Business, Innovation and Skills CommitteeWritten evidence submitted by Emma Brooksbank
About
Yorkshire writer who has lived for forty years near Malton and Norton.
Member of community resistance to edge of town superstore, co-writer of draft Malton and Norton Neighbourhood Plan, co-ordinator for Totally Locally Malton and Norton 2013 and Director of Malton Community Interest Company.
Close involved in inventive community projects to support the towns and their businesses.
Main Submission
Large retail chains like Jessops, Comet and HMV have gone under, not because of poor retail management, but because of internet competition. In small market towns like Malton in North Yorkshire (population, with its sister town Norton, across the river Derwent: 12,250) Massers Camera shop and TVC Electrical (selling TVS, computers and white goods) struggle to compete with on-line sales. Massers have had to concentrate on photography rather than selling cameras. TVC, employing six local people and marketing themselves as “Engineers That Retail”, work extremely hard at the service side of their business: but they must first sell the products for which they provide such good after-sales service.
Schemes such as Totally Locally (www.totally-locally.co.uk) can help small towns like Malton and Norton with a branding and marketing scheme for their small independent shops, fostering collaboration and strong Shop Local messages, such as: “If all the adults in your town spent £5 in their local independent shops which they would otherwise have spent online or in a big supermarket, it would be worth an extra £2.6 million a year to the local economy.”

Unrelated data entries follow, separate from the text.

Compound & Case & Functional & Average nearest-neighbor distance [angstrom] & Smallest first-neighbour distance of niobium [angstrom] & Longest Nb bond length in the first coordination shell [angstrom] \\
\hline
cubic Laves phase NbCr2 & uniaxial strain ∥ [001]: +1.6%, transverse dimensions constant & DFT-r2SCAN & 2.587 & 2.871 & 3.010 \\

Calculated properties

compound; symmetry; method; magnetization M [μB per atom]
SrHg₂; P6/mmm, #191; r2SCAN+rVV10; 0.00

Computed values

DFT (PBEsol) predicts that the (0 1 0) PtNp surface [Cmcm, orthorhombic] (15.4 Å thin film) has a surface energy of 1.24 J/m^2.

BEEF-vdW predicts that Pb substituting for Al (next to 10 Al and 2 Ta) in TaAl7 [Fm-3m] (1 in 56) has an electronic density of states near the Fermi level (within about 0.4 eV) of 0.598 states/eV per atom.

optB86b-vdW gives the (1 1 0) PdLa3 surface [Cmcm, orthorhombic] (11.0 Å thin film) an electronic density of states near the Fermi level (within about 0.4 eV) of 1.423 states/eV per atom.

r2SCAN+D3(BJ)-ATM predicts that the (0 0 1) MgSi2O5 surface [Cmcm, orthorhombic] (4.8 Å thin film) has a valence band maximum below the vacuum level of 7.37 eV.

HSE06+D3 predicts that Zr3S5Te [R3, rhombohedral] has a ρ of 4.123 g/cm3, a mean NN distance of 2.592 Å, an a of 6.427 Å, a c lattice constant of 18.97 Å and an average distance between Zr and its 6 nearest neighbours of 2.613 Å.

HSE06 hybrid DFT predicts that OsYRa2O6 [I4/mmm, tetragonal] (remark: not the ground state) has a calculated max. energy gap near E_F of 1.816 eV, a calculated HOMO-LUMO energy gap ΔE_HL of 1.816 eV and a maximum spin magnetic moment on a single atom of 2.180 Bohr magnetons.

DFT-LDA gives a (010) film of TiSi (about 8 Å thick, with Hf for the outermost Ti) an electronic density of states near the Fermi level (within about 0.2 eV) of 0.722 states/eV per atom.

HSE06 hybrid DFT gives SnAg3 [Imm2, orthorhombic] a calculated band gap E_g of 0.00 eV. In the lab, SnAg3 (Pmmn) shows a band gap of 0 eV (a metal, no gap).

r2SCAN meta-GGA predicts that neutral antisite Ta on the Co sublattice (site 2 of 2) in AlCo6Ta [P-6m2, hexagonal] (pure-element reservoirs, 24-atom supercell) has an E_form of 0.48 eV.

HSE06 hybrid DFT predicts that a neutral Al vacancy (next to 4 Al and 4 Ti) in TiRuAl2 [F-43m] (32-atom cell, from the pure elements) (remark: doubtful: it includes the strain energy of another functional's geometry) has an E_form of 1.68 eV.

HSE06 hybrid DFT predicts that a neutral As vacancy (site 5 of 5) in In7GaAs5Sb3 [Pm] (32-atom cell) has a calculated HOMO-LUMO energy gap ΔE_HL of 0.000 eV.

PET-OMAD-S (machine-learned potential) predicts that the (110) surface of Pb2SeTe [P2/m] (11.5 Å film) has a surface energy of 0.44 J/m^2.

Malton and Norton shopkeepers innovate where possible to help themselves and the towns and there is a strong emphasis on service to customers. Their Totally Locally scheme is to be launched in the summer of 2013. Malton and Norton town councils are in the process of finalising a Neighbourhood Plan, drafted by a collaboration of traders, councillors and residents and on which the whole community has been consulted. Traders collaborated to play “Maltonopoly”, an innovative scheme for the Sundays leading up to Christmas 2012, a boost to sales which is to be repeated. The towns host events throughout the year from cycle races through the streets to a popular monthly indoor Food Lovers Market; there are History, Literary and Car events as well as a big May two-day Food Lovers Festival which attracts about 20,000 people.
The community is doing all sorts of things to help itself. It deserves—and badly needs—outside help too, from government at various levels, to make the retail “playing field” fairer in relation to the internet and big out of town supermarkets and discount stores.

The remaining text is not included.